I beg your pardon!

To the Editor:

Like many concerned residents in Guilderland and especially those with children in the school district, I have been following the cyberbullying story, telling of how four Guilderland high school teens have been arrested.

The legal authorities have decided to deal with the students as youthful offenders, which apparently allows for closed-door negotiations and resolution.

Then, The Altamont Enterprise reported last week that the school board was shown a previously made video of a presentation by high school Principal Thomas Lutsic. The article goes on: “In the video, Lutsic faces the camera, with a backdrop of the Albany skyline behind him, and says Guilderland is the best school he has been at.” He then goes on to quote his grandmother on the importance of little things.
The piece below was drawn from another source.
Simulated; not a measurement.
{"formula": "Rb2SrPuO4", "space_group": "P2/m", "property": "refractive index and optical absorption", "method": {"name": "r²SCAN by independent particles, moved to HSE06's gap, without excitons, local fields, phonons or spin–orbit coupling", "program": "dft", "known_error": "We have no test on magnets, and in our tests on 54 other crystals with direct gaps over 1.2 eV, it missed the refractive index measured below the gap by 3% on average."}, "notes": ["Spin–orbit coupling, which is left out, splits a partly filled f shell, and may change the gap and this spectrum markedly.", "The onsets share the error of HSE06's gap. We have no test on such magnets, and in our tests on four magnetic dioxides of actinides HSE06 missed the measured gap by 0.3 eV on average.", "The remaining notes are on the crystal's structure and ground state.", "A partly filled 5f shell has several states in r²SCAN, and a calculation can end in one that is up to 0.1 eV per atom above the lowest, with another gap and another ranking of the magnetic orders.", "r²SCAN puts the filled 5f levels of plutonium too high and the empty ones too low, so the real gap may be much wider than r²SCAN's, as it was by 1.5 to 2 eV in our tests of three dioxides.", "With spin–orbit coupling a gap in r²SCAN is usually too narrow, so it needn't be nearer the real one than the gap without.", "r²SCAN can choose the wrong magnetic order, or give one to a crystal that really has none."], "caution": "Some of these results are doubtful; see the notes after them.", "structure": {"cell": {"a": 6.295, "b": 3.631, "c": 6.836, "beta": 108.21}, "sites": [["Rb", "1a", 0, 0, 0], ["Rb", "1e", 0.5, 0.5, 0], ["Sr", "1f", 0, 0.5, 0.5], ["Pu", "1g", 0.5, 0, 0.5], ["O", "2m", 0.2674, 0, 0.6778], ["O", "2n", 0.2946, 0.5, 0.3181]], "relaxed_in": "r²SCAN", "starting_structure": "a calculated one from the Alexandria database"}, "values": {"refractive_index_at_long_wavelengths": 1.83, "electronic_permittivity": 3.34, "refractive_index_at_589_nm": 1.86, "refractive_index_at_589_nm_by_polarisation": {"at 41° from c": 1.78, "along b": 1.88, "at 23° from a": 1.92}, "birefringence_at_long_wavelengths": 0.126, "birefringence_at_589_nm": 0.141, "abbe_number": 34, "onset_of_direct_absorption_at_1_per_μm_eV": 3.47, "onset_above_band_gap_eV": 0.13, "onset_of_direct_absorption_at_10_per_μm_eV": 5.19, "direct_absorption_at_589_nm_per_μm": 0, "efficiency_of_an_ideal_solar_cell_0.5_μm_thick_by_direct_absorption_percent": 1.1}, "ground_state": {"method": "r²SCAN", "program": "dft", "energy_above_hull_meV_per_atom": 0, "magnetic_order": "antiferromagnetic"}, "notes_on_the_results": {"notes": ["Every transition is moved up by 1.97 eV, which makes the least direct gap 3.45 eV, as in HSE06. The band gap in HSE06 is 3.33 eV, and without phonons nothing is absorbed between the two.", "The transition across r²SCAN's least direct gap is forbidden or nearly so: its Kane energy 2|p|²/m is under 0.01 eV. No transition at that point up to 3.0 eV higher has a mean Kane energy of 1 eV.", "Some polarisation reaches 1 per μm at 3.45 eV, and at 3.56 eV all of them do, a spread of 0.11 eV. The first polarisation lies at 31° from a and the last along b, 90° apart.", "Up to 10 eV, the mean ε₂, smoothed by 0.1 eV, has peaks of 1.5 at 5.7 eV, 3.7 at 7.1 eV and 2.7 at 8.1 eV.", "The shift exceeds the gap that it corrects, so the strength of the absorption near the edge is uncertain. Where that absorption is strong, the index is uncertain too, even at long wavelengths. In a magnet one shift for all transitions is crude, and those within an ion's own shell, which colour many such crystals, are missing. With Pu, spin–orbit coupling could lower the edge by anything from almost nothing to about 1.2 eV, and no value from this spectrum is corrected for that. If p, d or f levels of Pu form a band edge, spin–orbit coupling mixes them, which can brighten a weak or forbidden transition, though not one that parity forbids, and can shrink the spread between polarisations. r²SCAN misplaces the f levels of Pu, so the transitions from or to them are unreliable.", "The remaining notes are on the crystal's structure and ground state.", "The ground state's moments on plutonium are the spins alone, without the orbital moments that spin–orbit coupling brings. The real moments on plutonium, and their order, may be quite different, or they may vanish."]}, "run_times": {"this_property": ["HSE06 single point with band energies, 2 runs (16 atoms, 3×3×3 k-mesh, bands at 5 k-points, spin-polarised): 4.2 to 5.5 min each on 16 vCPUs.", "PBEsol+U single point, 2 runs (16 atoms, 2×2×2 k-mesh, spin-polarised): 7 to 18 s each on 4 vCPUs.", "PBEsol+U search for the lowest filling of the orbitals (16 atoms, 2×2×2 k-mesh, spin-polarised, light settings): 35 s on 4 vCPUs (AMD EPYC).", "r²SCAN single point with independent-particle optics, 2 runs (16 atoms, 5×5×5 k-mesh, spin-polarised): 56 s (1 k-point for the optics, 57 empty bands) and 5.1 min (93 empty bands, k·p interpolation between the k-points) on 16 vCPUs.", "Together these used 4.3 vCPU-hours."]}}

Superintendent Marie Wiles adds that the video was “a message the community needed.”

I beg your pardon!

After many years of the school district claiming that bullying will not be tolerated, the district is now delivering just the opposite message, namely, that students need not be concerned. Whatever their behavior, the authorities will ameliorate any significant consequences.

Gerard Houser
Guilderland

Editor’s note: The school district is pursuing discipline of the four students under its code of conduct; they have been suspended from school although the superintendent would not comment further on the disciplinary measures the district negotiated with the students’ lawyers after they waived their right to a superintendent’s hearing.

Separate from the school, the Guilderland Police arrested the four young men — two are 16 and two are 17 — for misdemeanors under the county’s cyberbullying law. The Guilderland town judge granted youthful offender status to the four, which is allowed under state law for a suspect who is at least 16 and less than 19.